The Scholarly Argument: A Trans-Sahelian Civilizational Continuum

Faraji's 2022 paper establishes a framework that changes how we read all of these structures. He argues — following Hansberry, Cheikh Anta Diop, and archaeological findings across five countries — that the West African earthen pyramid (tumulus) tradition forms a single cultural continuum with the Nile Valley pyramid tradition.

Key Archaeological Evidence

  • Senegambia: 10,000 documented tumuli in Senegal alone; 3,000 megalith-encircled mounds dating from 200 BCE to the 14th century CE. Structurally identical to Kerma (Kush) stone-circle tumuli from 2500 BCE.
  • Mali (Inland Niger Delta): The tumulus of El Oualedji — 17 meters high, 100 square meters in area, dated 11th century CE. Contains burial goods, animal remains, weapons, and copper ornaments. Louis Desplagnes described it as a "truncated pyramid." Leo Frobenius called these "the monumental pyramids of Songai."
  • Northern Ghana (Komaland): 600 stone-circle mounds dated 6th–14th century CE. Structural design mirrors Kerma Kush burial mounds from 2500 BCE. The orientation, burial goods, animal sacrifice, and terracotta figurines match Nile Valley traditions in detail.
  • Northern Nigeria (Durbi Takusheyi): Eight royal tumuli in Hausaland, dated 13th–16th century CE. Sir Herbert Richmond Palmer, who first excavated them in 1907, literally called them "pyramids of earth." The largest measured 90 ft. wide and 25–30 ft. high.

Why This Belongs in the Yoruba Framework

The Yoruba-adjacent civilizations — Igbo, Benin/Edo, Nok, Hausa — all produced or were surrounded by these pyramid traditions. This is not a coincidence. It is evidence of what Faraji and Hansberry call a "Classical Sudanese" cultural heritage: a shared trans-Sahelian tradition of mound-building, ancestral veneration, and royal sacred architecture that connects West Africa to the Nile Valley across 5,000 years.

In the Ancestral Egbe framework, we teach that the Yoruba cultural model connects to Kemet (ancient Egypt) through a Sudanic-Sahelian corridor that runs through the same zones where these pyramids were built.
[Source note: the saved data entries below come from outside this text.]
First-principles data

PET-OMat-S (machine-learned potential) gives PbSi2N4 [P2_1/m] a shear modulus (Hill average) of 59.42 GPa, a Young's modulus (Hill average) of 158.3 GPa, a Poisson's ratio (Hill average) of 0.332, a longitudinal speed of sound in a polycrystal of 6.427 km/s, a transverse speed of sound in a polycrystal of 3.224 km/s and an elastic Debye temperature of 454.9 K.

PBEsol predicts that chalcopyrite ZnSnAs2 has a shear modulus (Hill average) of 31.97 GPa, a Young's modulus (Hill average) of 81.64 GPa, an elastic constant C11 of 88.43 GPa, an elastic constant C12 of 47.27 GPa, an elastic constant C13 of 46.69 GPa and an elastic constant C33 of 90.79 GPa. Experiment gives ZnSnAs2 (I-42d) a Young's modulus of 97.7 GPa.

LDA predicts that rock-salt BaS [Fm-3m] has a shear modulus (Hill average) of 28.04 GPa, a Young's modulus (Hill average) of 71.23 GPa, an elastic constant C11 of 118.8 GPa, an elastic constant C12 of 18.04 GPa and an elastic constant C44 of 18.53 GPa.

CHGNet 0.3.0 (machine-learned potential) gives TaWO5 [Amm2] a shear modulus (Hill average) of 48.80 GPa, a Young's modulus (Hill average) of 133.4 GPa, a Poisson's ratio (Hill average) of 0.366, a longitudinal speed of sound in a polycrystal of 5.577 km/s, a transverse speed of sound in a polycrystal of 2.560 km/s and an elastic Debye temperature of 354.9 K.

rigid-ion Morse (force field) predicts that Mg3ZnO4 [Cmmm] has a shear modulus (Hill average) of 103.6 GPa, a Young's modulus (Hill average) of 259.1 GPa and an energy relative to the Pm-3m structure of -1.14 meV/atom.

PBEsol gives CaPbTi2O6 [Pmm2] a shear modulus (Hill average) of 36.11 GPa and a Young's modulus (Hill average) of 91.86 GPa.

PET-MAD-S 1.6 (machine-learned potential) gives W4MoN5 [Cm] a shear modulus (Hill average) of 127.9 GPa, a Young's modulus (Hill average) of 340.3 GPa, a Poisson's ratio (Hill average) of 0.330, a longitudinal speed of sound in a polycrystal of 5.835 km/s, a transverse speed of sound in a polycrystal of 2.940 km/s and an elastic Debye temperature of 453.9 K.

PET-OMAD-S+D3(BJ) (machine-learned potential) gives Ga5AlN6 [Cm] a shear modulus (Hill average) of 103.1 GPa, a Young's modulus (Hill average) of 262.5 GPa, a Poisson's ratio (Hill average) of 0.273, a Vickers hardness (empirical estimate) of 15.57 GPa, a longitudinal speed of sound in a polycrystal of 7.568 km/s and a transverse speed of sound in a polycrystal of 4.230 km/s.

PET-OMAD-S (machine-learned potential) predicts that YH2Cl [P6/mmm] has a shear modulus (Hill average) of 26.19 GPa, a Young's modulus (Hill average) of 68.77 GPa, an elastic constant C11 of 127.4 GPa, an elastic constant C12 of 21.76 GPa, an elastic constant C13 of 6.76 GPa and an elastic constant C33 of 243.1 GPa.

SevenNet-l3i5 (machine-learned potential) gives Ge3Si3N8 [C2] a shear modulus (Hill average) of 119.0 GPa, a Young's modulus (Hill average) of 300.6 GPa, a Poisson's ratio (Hill average) of 0.263, a Vickers hardness (empirical estimate) of 17.98 GPa, a longitudinal speed of sound in a polycrystal of 8.948 km/s and a transverse speed of sound in a polycrystal of 5.076 km/s.

SevenNet-0 (machine-learned potential) predicts that MgMn3S4 [P-4m2] has a shear modulus (Hill average) of 17.82 GPa, a Young's modulus (Hill average) of 48.23 GPa, a highest zone-centre vibration of the computed cell of 306.7 cm⁻¹, a Poisson's ratio (Hill average) of 0.353, a longitudinal speed of sound in a polycrystal of 5.176 km/s and a transverse speed of sound in a polycrystal of 2.465 km/s.

SevenNet-l3i5 (machine-learned potential) gives NiPtAl3 [P3m1] a shear modulus (Hill average) of 48.91 GPa, a Young's modulus (Hill average) of 132.6 GPa, an elastic constant C11 of 215.9 GPa, an elastic constant C12 of 124.1 GPa, an elastic constant C13 of 107.2 GPa and an elastic constant C33 of 267.1 GPa.

PET-OMat-S (machine-learned potential) gives Mg2PdZn [P4/mmm] a shear modulus (Hill average) of 27.26 GPa, a Young's modulus (Hill average) of 71.71 GPa, an elastic constant C11 of 78.67 GPa, an elastic constant C12 of 62.17 GPa, an elastic constant C13 of 56.69 GPa and an elastic constant C33 of 75.33 GPa.

SevenNet-0 (machine-learned potential) predicts that SiCO4 [P2] has a shear modulus (Hill average) of 66.97 GPa, a Young's modulus (Hill average) of 161.1 GPa, a Poisson's ratio (Hill average) of 0.203, a longitudinal speed of sound in a polycrystal of 7.867 km/s, a transverse speed of sound in a polycrystal of 4.803 km/s and an elastic Debye temperature of 734.9 K.

rigid-ion Morse (force field) gives MgZnSiO4 [Imma] a shear modulus (Hill average) of 102.8 GPa and a Young's modulus (Hill average) of 261.1 GPa.

revPBE gives rock-salt AgCl [Fm-3m] a shear modulus (Hill average) of 4.94 GPa, a Young's modulus (Hill average) of 14.11 GPa, an elastic constant C11 of 36.96 GPa, an elastic constant C12 of 30.86 GPa and an elastic constant C44 of 6.82 GPa. Experiment gives it a shear modulus of 7.099 GPa (face centered cubic), a Young's modulus of 20 GPa, a C11 of 60 GPa (single crystal, 298 K), a C12 of 36.2 GPa (single crystal, 293 K, ultrasonic) and a C44 of 6.25 GPa (NaCl structure, single crystal, 298 K).

BLYP predicts that zinc-blende ZnS [F-43m] has a shear modulus (Hill average) of 32.97 GPa, a Young's modulus (Hill average) of 83.82 GPa, an elastic constant C11 of 88.93 GPa, an elastic constant C12 of 47.16 GPa and an elastic constant C44 of 44.76 GPa. Experiment gives it a shear modulus of 31.5 GPa (sphalerite, 298 K), a Young's modulus of 74.5 GPa (zinc blende), a C11 of 104.6 GPa (cubic, 293 K), a C12 of 65 GPa (cubic, single crystal) and a C44 of 46.1 GPa (cubic, 293 K).

r²SCAN+rVV10 predicts that MgCr2S4 [Fd-3m] (5 GPa) has a shear modulus (Hill average) of 30.73 GPa, a Young's modulus (Hill average) of 84.56 GPa, an elastic constant C11 of 134.9 GPa, an elastic constant C12 of 103.0 GPa, an elastic constant C44 of 47.58 GPa and a largest spin moment on one atom of 3.026 μB.

PET-OMAD-S (machine-learned potential) gives Bi2VPO8 [I-4] a shear modulus (Hill average) of 43.13 GPa, a Young's modulus (Hill average) of 117.1 GPa, an elastic constant C11 of 200.3 GPa, an elastic constant C12 of 134.5 GPa, an elastic constant C13 of 97.82 GPa and an elastic constant C33 of 179.5 GPa.

PET-MAD-S 1.6 (machine-learned potential) predicts that Al2AsSb [P3m1] has a shear modulus (Hill average) of 32.08 GPa, a Young's modulus (Hill average) of 81.34 GPa, an elastic constant C11 of 102.1 GPa, an elastic constant C12 of 40.39 GPa, an elastic constant C13 of 28.47 GPa and an elastic constant C33 of 127.4 GPa.

PBEsol gives Ge3Si [P-6m2] a shear modulus (Hill average) of 49.48 GPa, a Young's modulus (Hill average) of 121.9 GPa, an elastic constant C11 of 146.3 GPa, an elastic constant C12 of 48.18 GPa, an elastic constant C13 of 31.18 GPa and an elastic constant C33 of 167.8 GPa.

GFN1-xTB (tight binding) predicts that Ge-I has a shear modulus (Hill average) of 33.76 GPa, a Young's modulus (Hill average) of 87.15 GPa, an elastic constant C11 of 104.9 GPa, an elastic constant C12 of 51.71 GPa, an elastic constant C44 of 39.59 GPa and a Poisson's ratio (Hill average) of 0.291. Experimentally, it has a shear modulus of 53.82 GPa (cubic, 298 K), a Young's modulus of 130.3 GPa (298 K, quasi-isotropic), a C11 of 128.9 GPa (single crystal, 298 K), a C12 of 48.26 GPa, a C44 of 67.1 GPa (diamond structure) and a Poisson's ratio of 0.28.

PBEsol predicts that wurtzite GaAs [P6_3mc] has a shear modulus (Hill average) of 42.77 GPa, a Young's modulus (Hill average) of 106.5 GPa, an energy relative to the zinc blende structure of 11.90 meV/atom, a Poisson's ratio (Hill average) of 0.245 and a Vickers hardness (empirical estimate) of 6.458 GPa. When GaAs (F-43m) is measured, the shear modulus is 48.7 GPa, the Young's modulus is 118 GPa, the Poisson's ratio is 0.25 and the Vickers hardness is 6.8 GPa (load 0.5 N, 295 K).

MACE-MPA-0+D3(BJ) (machine-learned potential) predicts that YAl2Cu3O6 [C2/m] has a shear modulus (Hill average) of 61.89 GPa, a Young's modulus (Hill average) of 163.2 GPa, a Poisson's ratio (Hill average) of 0.318, a longitudinal speed of sound in a polycrystal of 6.729 km/s, a transverse speed of sound in a polycrystal of 3.474 km/s and an elastic Debye temperature of 511.7 K.

MACE-MPA-0 (machine-learned potential) gives SrCaSn2O6 [Fm-3m] a shear modulus (Hill average) of 84.65 GPa, a Young's modulus (Hill average) of 212.8 GPa, an elastic constant C11 of 282.5 GPa, an elastic constant C12 of 77.24 GPa, an elastic constant C44 of 74.41 GPa and a Poisson's ratio (Hill average) of 0.257.

PET-OMat-S (machine-learned potential) predicts that InCuBr3 [P2_1/c] has a shear modulus (Hill average) of 4.46 GPa, a Young's modulus (Hill average) of 11.45 GPa, a Poisson's ratio (Hill average) of 0.284, a longitudinal speed of sound in a polycrystal of 1.779 km/s, a transverse speed of sound in a polycrystal of 0.977 km/s and an elastic Debye temperature of 104.7 K.

MACE-MPA-0 (machine-learned potential) gives Zn2GaAl3O8 [Cm] a shear modulus (Hill average) of 67.53 GPa, a Young's modulus (Hill average) of 180.2 GPa, a Poisson's ratio (Hill average) of 0.334, a longitudinal speed of sound in a polycrystal of 7.612 km/s, a transverse speed of sound in a polycrystal of 3.798 km/s and an elastic Debye temperature of 581.7 K.

PET-OMAD-S (machine-learned potential) predicts that Pb5Sn2S5Se2 [R3m] has a shear modulus (Hill average) of 24.47 GPa, a Young's modulus (Hill average) of 63.60 GPa, an elastic constant C11 of 85.39 GPa, an elastic constant C12 of 29.05 GPa, an elastic constant C13 of 44.79 GPa and an elastic constant C33 of 67.91 GPa.

EAM (force field) predicts that L12 TiPt3 [Pm-3m] (in the unit cell of TiAl3) has a shear modulus (Hill average) of 3.85 GPa, a Young's modulus (Hill average) of 11.41 GPa, an elastic constant C11 of 102.1 GPa, an elastic constant C12 of 98.84 GPa, an elastic constant C44 of 6.80 GPa and a Poisson's ratio (Hill average) of 0.481.

PET-OMat-S (machine-learned potential) predicts that SrFeRu2O6 [Fm-3m] has a shear modulus (Hill average) of 45.65 GPa, a Young's modulus (Hill average) of 125.2 GPa, an elastic constant C11 of 234.0 GPa, an elastic constant C12 of 127.3 GPa, an elastic constant C44 of 41.13 GPa and a Poisson's ratio (Hill average) of 0.372.

PBE predicts that rock-salt CdS has a shear modulus (Hill average) of 34.75 GPa, a Young's modulus (Hill average) of 89.91 GPa, an elastic constant C11 of 122.1 GPa, an elastic constant C12 of 47.82 GPa and an elastic constant C44 of 33.24 GPa. Experimentally, CdS (hexagonal, P63mc) has a shear modulus of 15 GPa (polycrystal, 293 K) and a Young's modulus of 42 GPa (293 K, polycrystal average from single-crystal data).

r²SCAN predicts that Ti3InN4 [Pm-3m] (remark: doubtful) has a shear modulus (Hill average) of 148.3 GPa.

Calculated properties

gaseous Zn(NEt2) (name: (diethylamido)zinc) was studied in ωB97X-D3(BJ), where its Hirshfeld charge on Zn equals 0.25 e, its total Hirshfeld charge of the N(C2H5)2 fragment equals -0.25 e, its Hirshfeld spin density on Zn equals 0.84 and its Hirshfeld spin population of the diethylamido group equals 0.15.

Within PBEsol on r2SCAN+rVV10 geometries, (B_Al, O_N) defect pair at the 180° domain wall parallel to (11-20) in hexagonal wurtzite AlN (inversion domain boundary of armchair type, boundary area per complex 107 Å², charge state +1, constituents at (0.333, 0.667, 0) and (-0.333, 0.333, 0) in the nonpolar reference structure, boundary forced to stay flat as it advances) (remark: not checked against measurements) is found to have a barrier to domain-wall motion in the defect-free reference, same wall area of 1.873 eV.

Within HSE06 ΔSCF on r2SCAN+rVV10 geometries, a surface Ga atom (bonded to 3 O, and to O of the adsorbate; 1.3 Å below the adsorbate-free surface's top heavy atom) beside intact adsorbed CO2 on amorphous InGaZnO4 with 6.9 OH groups/nm² (surface coverage 0.86 nm⁻²) (remark: its lab check passed, but had no case like this; one small patch, and a learned potential made the glass; the surface is metastable, as it has a lower form; its calibration, in a metal, may not carry over; at best metastable, as a reacted form is lower; a bond of the surface opens) is found to have a Ga 2p3/2 binding energy (referenced to the vacuum level of the adsorbate-free surface, calibrated to one measured line) of 1122.59 eV.

The reaction [C4H10O3P]H* + Hf(OtBu)4 → [C4H10O3P]Hf(OtBu)3* + tBuOH (Hf(OtBu)4 = tetrakis(tert-butoxo)hafnium) at a full inhibitor layer of butylphosphonic acid (bound by BuPO3H2 + OH* → PC4H10O3* + H2O; 3.3 per nm²) on amorphous HfO2 with 6.7 OH per nm² (1.19 nm² cell, gas at 10 Pa) was studied in transition-state theory on r2SCAN+rVV10 (remark: not checked against measurements; one patch of a glass that a learned potential made; with estimated vibrations), where its log k_b (base 10, backward reaction, s⁻¹) at 250 °C equals 9.9, its k_B T² d ln k_des/dT for the gaseous product at 250 °C equals 0.32 eV, its log10 A (s⁻¹) for desorption of the gaseous product at 250 °C equals 15.8, its log10 of the first-order rate constant for desorption of the gaseous product in s⁻¹ at 250 °C equals 12.8 and its log10 of the reaction probability per surface collision at 250 °C equals -14.6.

Within r2SCAN+rVV10, the ligand transfer O* + CCl4 → O-CCl3* + Cl*, which hands Cl to a top Sn atom (originally bonded to 5 O) on pristine rutile SnO2(110) (1.29 nm² slab cell) (remark: sensitive to the slab's thickness; the saddle covers only part of the step; the saddle may be that of another motion) is found to have a Bader charge of the reacting Sn atom at the transition state of 2.53 e, a Bader charge of the reacting O atom at the transition state of -1.25 e, a Bader charge of the reacting C atom at the transition state of 0.49 e and a Bader charge of the reacting Cl atom at the transition state of -0.63 e.

Within scalar-relativistic r2SCAN, a free pair of neutral neon and arsenic atoms (lowest potential curve found, separated-atom asymptote set to zero) (remark: not checked against measurements) is found to have an interatomic potential at 1.6 Å of 4.888 eV, an interatomic potential at 1.8 Å of 3.085 eV, an interatomic potential at 2 Å of 1.791 eV, an interatomic potential at 2.2 Å of 0.955 eV, an interatomic potential at 2.4 Å of 0.499 eV and an interatomic potential at 2.6 Å of 0.253 eV.

Within PBEsol + Boltzmann transport with a constant mean free path, orthorhombic Li2La2Ge3 (space group No. 63) (DFT-r2SCAN optimised structure, a_0 < c_0 < b_0) (remark: not checked against measurements) is found to have a three-axis average of the transverse orbital MR at a field-mean free path product of 100 T nm of 8.8 %, a three-axis average of the transverse orbital MR at a field-mean free path product of 1000 T nm of 230 %, a longitudinal orbital MR ratio [ρ(B) − ρ(0)]/ρ(0) at Bℓ = 100 T nm, three-axis mean of 4.1 % and a longitudinal orbital MR ratio [ρ(B) − ρ(0)]/ρ(0) at Bℓ = 1000 T nm, three-axis mean of 41 %.

An O atom (bonded to 4 In; 3.78 Å from the defect) at an O vacancy (charge 0; the missing O was bonded to 3 In and 1 Zn; nearest metals In at 1.7 Å, In at 1.8 Å, In at 2.7 Å, Zn at 2.7 Å and In at 3.6 Å) in amorphous phase of In-Ga-Zn-O with 5:1:3 cation stoichiometry was studied in LAK on r2SCAN geometries (remark: such values missed their lab check; a learned potential made the glass), where its electric quadrupole coupling constant C_Q of the O-17 nucleus equals 3.94 MHz.

Within rev-vdW-DF2, interstitial nitrogen beneath the stepped Mo(321) surface (N in its lowest-energy position at 2.15–4.3 Å depth, 1.8 atoms nm⁻²) (remark: this method missed its lab check on pure metals) is found to have an absorption energy of N relative to NH3(g) − 3/2 H2(g) (negative = exothermic) of 1.08 eV and an energy difference ΔE with respect to N at the surface adsorption site of 1.88 eV.

A Zn atom (bonded to 3 O; 1.44 Å from the defect) at an O vacancy holding one H (charge -1; as H on metal; the missing O was bonded to 1 Ga and 3 Zn; nearest metals Zn at 1.4 Å, Zn at 1.4 Å, Zn at 1.6 Å, Zn at 3.4 Å and Zn at 3.4 Å) in amorphous In-Ga-Zn oxide (In:Ga:Zn = 1:3:6) was studied in r²SCAN (remark: not checked against measurements; a learned potential made the glass; metals trap two of the electrons, and in HSE06 such forms are almost never as stable as charge +1; without the cell's charged background, about 0.2 eV higher per unit of positive charge; with the core hole its sign may differ), where its initial-state ΔBE(Zn 1s) vs. the Zn mean in the defect-free film equals 0.42 eV and its initial-state Zn 1s core-level shift (CLS) from the same atom's binding energy in the pristine structure equals 0.14 eV.

the reaction of [Ti(OH)4(H2O)2] with NO3⁻ and H⁺ in water to give [TiO(NO3)(OH)(H2O)3] and H2O (ligand, in any protonation state: nitrate) was studied in ωB97M-V/SMD//B3LYP-D4 with no outer waters and a literature proton hydration energy (remark: not checked against measurements, and ωB97M-V/SMD's mean absolute error on binding constants is 8.1 log units), where its log K at 25 °C equals 1.9 and its Δ_rG° at 25 °C equals -11.0 kJ mol⁻¹.

Within PBE0-D3(BJ)/SMD//B3LYP-D4, water-induced Si-C bond scission in the SiF3-CH2CH2SiH3 cluster model of SiC or SiCO in aqueous solution (neat H₂O, associative path, 3 added explicit H₂O) (remark: this method missed its lab check) is found to have a Δ‡G at 25 °C (greatest increase from the reactants or any preceding local minimum) of 141.8 kJ mol⁻¹ and a lg(k/s⁻¹) per bond from Eyring theory in pure H2O at 25 °C of -12.0.

Within optB88-vdW//r2SCAN+rVV10, the reaction N-H* + Ru(EtCp)2 → N-Ru(EtCp)* + EtCpH (Ru(EtCp)2 = bis(ethylcyclopentadienyl)ruthenium) at a full inhibitor layer of benzoic acid (bound by PhCOOH + NH2* → C7H5O2* + NH3; 4.3 per nm²) on a-Si3N4 with 4.3 NH2/nm² and 4.3 NH/nm² (in-plane cell area 1.16 nm²) (remark: not checked against measurements; from a constrained structure, not a true saddle; its edge-sharing tetrahedra may be unusually reactive; one patch of a glass that a learned potential made; the slab has a lower form) is found to have a saddle-point energy relative to the isolated reactants of 9.11 eV, a barrier height measured from the adsorbed state of 10.03 eV and a ΔE_TS, inhibited minus uninhibited surface, each at its best site of 7.81 eV.

Within BEEF-vdW on rescaled rev-vdW-DF2 geometries, one As atom replacing one Si atom 4.6 Å under the Si-terminated (111) face of NiSi2 (remark: the same calculation in rev-vdW-DF2 missed its lab check on pure metals) is found to have a formation energy of substitutional As at the Si site relative to AsH3(g) − 3/2 H2(g) and Si(s) of 0.12 eV.

Within PBE0-D3(BJ)//ωB97X-D3(BJ), gaseous WF2(OH) (name: difluoro(hydroxo)tungsten) (remark: not checked against measurements) is found to have an anion VDE of 1.09 eV.

Within HSE06, interstitial Fe in diamond cubic Si (space group Fd-3m) (in its lowest form at each charge) is found to have an E(+1/0) - E_VBM of 0.74 eV, a rate of change with pressure of E_T − E_V for the (+1/0) level of -28 meV/GPa and a shift per unit pressure of the (+1/0) trap depth measured from the conduction band edge, E_C − E_T of 10 meV/GPa. In the lab, Si (Fd-3m) shows a defect level above the valence band of 0.4 eV (single crystal, for Fe, interstitial, donor).

The reaction O-H* + MoO2(acac)2 → O-MoO2(acac)* + Hacac (MoO2(acac)2 = bis(acetylacetonato)dioxomolybdenum) on amorphous Ta2O5 with 4.7 OH/nm² (1.27 nm² slab cell, gas phase at 10 Pa) was studied in transition-state theory on HSE06-D3(BJ)//r2SCAN+rVV10 (remark: r2SCAN+rVV10 missed its lab check on sticking probabilities; a higher saddle may lie on the way; a lower path may exist; one patch of a glass that a learned potential made; the slab has a lower form), where its log10 of the net rate per site in s⁻¹ at 150 °C, for this reaction in the absence of competing ones equals 4.2, its log10 of the net rate per site in s⁻¹ at 250 °C, for this reaction in the absence of competing ones equals 4.1, its log10 of the net rate per site in s⁻¹ at 350 °C, for this reaction in the absence of competing ones equals 4.1 and its log10 of the net rate per site in s⁻¹ at 450 °C, for this reaction in the absence of competing ones equals 4.0.

Within HSE06 on r2SCAN+rVV10 geometries, wurtzite-type AlN with lanthanum on 8.33% of the cation sites, filling adjoining basal planes sequentially (lowest unconstrained ferroelectric switching pathway identified for 48 f.u., Al44La4N48 supercell, zero external stress) (remark: not checked against measurements) is found to have an energy barrier for polarization reversal of 66.1 meV per formula unit.

AlCl3 on clean IrO2(110) (adsorbed as the whole molecule, 0.83 per square nanometre) was studied in rev-vdW-DF2 (remark: partly dissociated, with a bond stretched by over 18%; the thin slab distorts), where its shortest bond length between an Cl atom of the adsorbate and an Ir atom of the surface equals 2.32 angstrom.

gamma-TiCu (space group No. 129) (r2SCAN lattice parameters and atomic positions) was studied in HSE06 + Boltzmann transport with a constant mean free path (remark: the same calculation in r2SCAN missed its lab check; a component's sign depends on the scattering that is assumed), where its ordinary Hall coefficient R_0 at 295 K in a weak field parallel to a (negative for electron-like carriers) equals 0.251 ×10⁻¹⁰ m³/C, its initial slope dρ_H/dB of the ordinary Hall resistivity at 295 K for B ∥ c (negative if electron-like) equals 0.500 ×10⁻¹⁰ m³/C and its ordinary Hall coefficient R_0 in the weak-field limit at 295 K, averaged over directions (negative for electron-like carriers) equals 0.334 ×10⁻¹⁰ m³/C.

Within one-shot HSE06 on r2SCAN+rVV10 orbitals and geometries, a free-standing (100) film of 7 cation layers cut from body-centred tetragonal (P42/mnm) GaN (pristine surface, indexed using lattice parameters 5.5, 5.5 and 3.2 Å) (remark: not checked against measurements) is found to have a surface energy (mean of both faces) of 1.20 J m⁻², a total energy with respect to the bulk wurtzite structure (space group P63mc) of 290.8 meV per cation and an energy of the crystal that it was cut from relative to the bulk wurtzite (P63mc) phase of 104.0 meV per cation.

The architecture proves the connection. The burial practices — ancestral shrines, ritual feeding of the dead, offerings, the belief in postmortem life — are identical to what underlies Egungun practice today.

These pyramids are not Egypt's distant cousins. They are the ancestral archives of the same civilizational impulse — to mark the ancestors, honor their power, and build upward toward the divine. That is the axis around which Yoruba cosmology still turns.